European forests cover over 2 million km² and provide key ecosystem services, yet their long-lived tree species make them vulnerable to abrupt disturbances. Anticipated climate change is expected to increase risks from natural disturbances (fires, windthrows, insect outbreaks). Land surface models attempt to represent these disturbances but remain limited by incomplete ecological understanding. Prior large-scale assessments rely on coarse reports or satellite disturbance maps without clear attribution of disturbance agents and often consider limited drivers and assumed functional forms. This study aims to quantify forest vulnerability—defined as relative biomass loss conditional on disturbance occurrence—across Europe (including Turkey and European Russia), identify emergent driver–response relationships and interactions using machine learning, and assess spatial patterns and temporal trends (1979–2018). The work emphasizes that vulnerability is not equivalent to risk (which also includes hazard probability and exposure).

The paper reviews that LSMs increasingly include mechanistic disturbance modules but only partially capture dynamics due to limited ecological knowledge. Compilations of mortality events provide broad coverage but coarse spatial detail, masking environmental controls. Satellite datasets enable high-resolution mapping of disturbances, but attributing agents from remote sensing remains challenging. Previous studies explored climate controls on mortality without attributing to specific agents and typically used limited drivers with regional aggregation and a priori relationship forms, limiting detection of local interactions and compound effects. Emerging machine learning approaches with Earth observations can capture complex, interacting drivers without prescribed functional relationships, but have not been broadly applied to multiple disturbance types at continental scales.

Study domain and disturbances: Europe including Turkey and European Russia. Vulnerability is defined as relative biomass loss (BL) conditional on a disturbance. Disturbance records (2000–2017) were compiled from: fires (EFFIS, 15,818 polygons), windthrows (FORWIND, 89,743 polygons), and insect outbreaks (USDA IDS, 50,777 polygons; used for model development due to lack of European dataset). Records were associated with host plant functional types (PFTs: BrDe, BrEv, NeDe, NeEv). For insects, functional pest groups were merged due to data limitations.

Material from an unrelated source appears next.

DFT (r2SCAN) gives the (1 1 0) surface of pyrochlore Sc₂Mn₂O₇ (remark: may be polar) a surface energy of 1.7 J/m2. DFT (r2SCAN) predicts that Cu₂NiH (P4/nmm) has a density of 8.78 g/cm³, an energy above competing phases of 1 meV/atom, a cohesive energy of 3.69 eV/atom and a states at Fermi level of 0.28 per eV per atom. r2SCAN+rVV10 predicts that the (0 0 1) surface of AlZn₅La₂ (Amm2) has a surface energy of 1.2 J/m2. DFT (PBEsol) predicts that a Ni interstitial in Zr₄HfC₅ (I4/mmm) has a binding energy of one added Ni atom of -4.33 eV, a volume that one added Ni atom takes up of 15.0 Å³ and a change of the cell's net moment with one Ni atom added of 0.00 μB. DFT (PBEsol) predicts that Nb₂TaC₃ (C2/m) has a shear modulus of 222 GPa and a Young's modulus of 544 GPa. r2SCAN+rVV10 gives 2H-vanadium diselenide a barrier to sliding of 1.48 meV/Å² and a barrier to sliding, at the harder gap if there are two of 1.48 meV/Å². hybrid DFT (HSE06) gives Ga₈O₁₈B₄ (Cm) a formation energy of -2.1 eV/atom. DFT (r2SCAN) predicts that the (011̄8) surface of AlCdSbS (R3m) has a surface energy of 0.6 J/m2. DFT (r2SCAN) gives the (1 1 2̄) surface of BiYCaSrO₆ (P1̄) a surface energy of 1.2 J/m2. optB86b-vdW predicts that In₂Hg₂Te (R3̄m) has a volume of 29 Å³/atom. hybrid DFT (HSE06) gives In₄CdAs₄Se (R3m) a formation energy of -0.4 eV/atom. the study of doping limits (r2SCAN+rVV10, against HSE06's band edges) predicts that CdEr₂S₄ spinel has a n-type doping limit below the conduction-band bottom of -0.74 eV and a p-type doping limit above the valence-band top of 0.38 eV. hybrid DFT (HSE06) gives AgPtPS2 (Cmc21) a volume of 18 Å³/atom. DFT (r2SCAN) predicts that Pt₂Hf₃Mg (Fd3̄m) has a shear modulus of 48 GPa and a Young's modulus of 127 GPa. DFT (r2SCAN) gives Mg₇SiN₆ (Ibam) a volume of 11 Å³/atom. DFT (r2SCAN) predicts that the (0001) surface of PtAg2 (P-3m1) has a work function of 4.7 eV. DFT (r2SCAN) predicts that SnIn₂MgN₄ (I4̄2m) has a calculated band gap of 0.7 eV. DFT (r2SCAN) gives GaPd₃Li₄ (Im3̄m) a volume of 13 Å³/atom. HSE06, intrinsic part, bands filled at 300 K gives GaHf₂Sb₃ (P4̄m2) a spin Hall conductivity in HSE06 of -61 ħ/e S/cm and a spin Hall conductivity in HSE06 with the spin along its own flow of 90 ħ/e S/cm. a learned potential, on slabs that it relaxed and DFT didn't gives CdCuAgSiSe₄ (Pc) a mean surface energy of the equilibrium shape, from slabs that a learned potential relaxed and DFT didn't of 0.41 J/m², a share of the equilibrium shape on its main form of face, from slabs that a learned potential relaxed and DFT didn't of 42 %, a flatness of the equilibrium shape, from slabs that a learned potential relaxed and DFT didn't of 1.543, an elongation of the equilibrium shape, from slabs that a learned potential relaxed and DFT didn't of 1.44 and a sphericity of the equilibrium shape, from slabs that a learned potential relaxed and DFT didn't of 0.85. DFT (r2SCAN) gives Ga₆Zr₅Hf₅ (Amm2) a volume of 20 Å³/atom. In experiments on Ca2SnO4 (Pbam), the band gap is 5.05 eV. GW (G0W0@r2SCAN) gives Ca₂SnO₄ (calcium orthostannate) (Pbam) (start: r²SCAN) a calculated band gap of 5.2 eV. r2SCAN+rVV10 gives NiZnSi₂O₆ (C2/c) a formation energy of -2.4 eV/atom. DFT (r2SCAN) gives the (0 1 0) surface of Ba₇VO₁₆ (Cm) an ionization energy of 4.5 eV.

Biomass time series reconstruction (2000–2017): A static 2010 above-ground biomass (AGB) map at 100 m was integrated with Landsat Global Forest Change tree cover loss/gain layers. Biomass density per percent of tree cover lost/gained (P_loss, P_gain) was estimated using 2010 AGB and derived TC_2010 for areas experiencing loss/gain; gain TC was inferred using a 2.5 km moving-window maximum and linear growth assumption to 2010. Spatialized P_loss and P_gain fields (0.1° median) and annual tree cover change produced annual biomass maps B_t at 100 m via a linear adjustment formula.

Computing event-level biomass loss: For each disturbance polygon at year t, BL_t = [max(B_{t−n…t−1}) − min(B_{t…t+m})] / max(B_{t−n…t+m}). Lags: n=m=1 for fires and windthrows; n=2, m=5 for insect outbreaks to capture gradual effects. BL_t was averaged over each polygon and used as the response variable.

Predictors: Three categories—Forest (AGB, LAI, tree density, tree age, tree height), Climate (FWI, MI, precipitation cumulated, snow, short-term anomalies of precipitation and temperature, maximum temperature, long-term average temperature, maximum wind speed, SPEI anomalies), Landscape (slope, elevation, homogeneity, coefficient of variation). Predictors were annual (dynamic) or static climatologies. PFT fractions were retrieved from ESA-CCI.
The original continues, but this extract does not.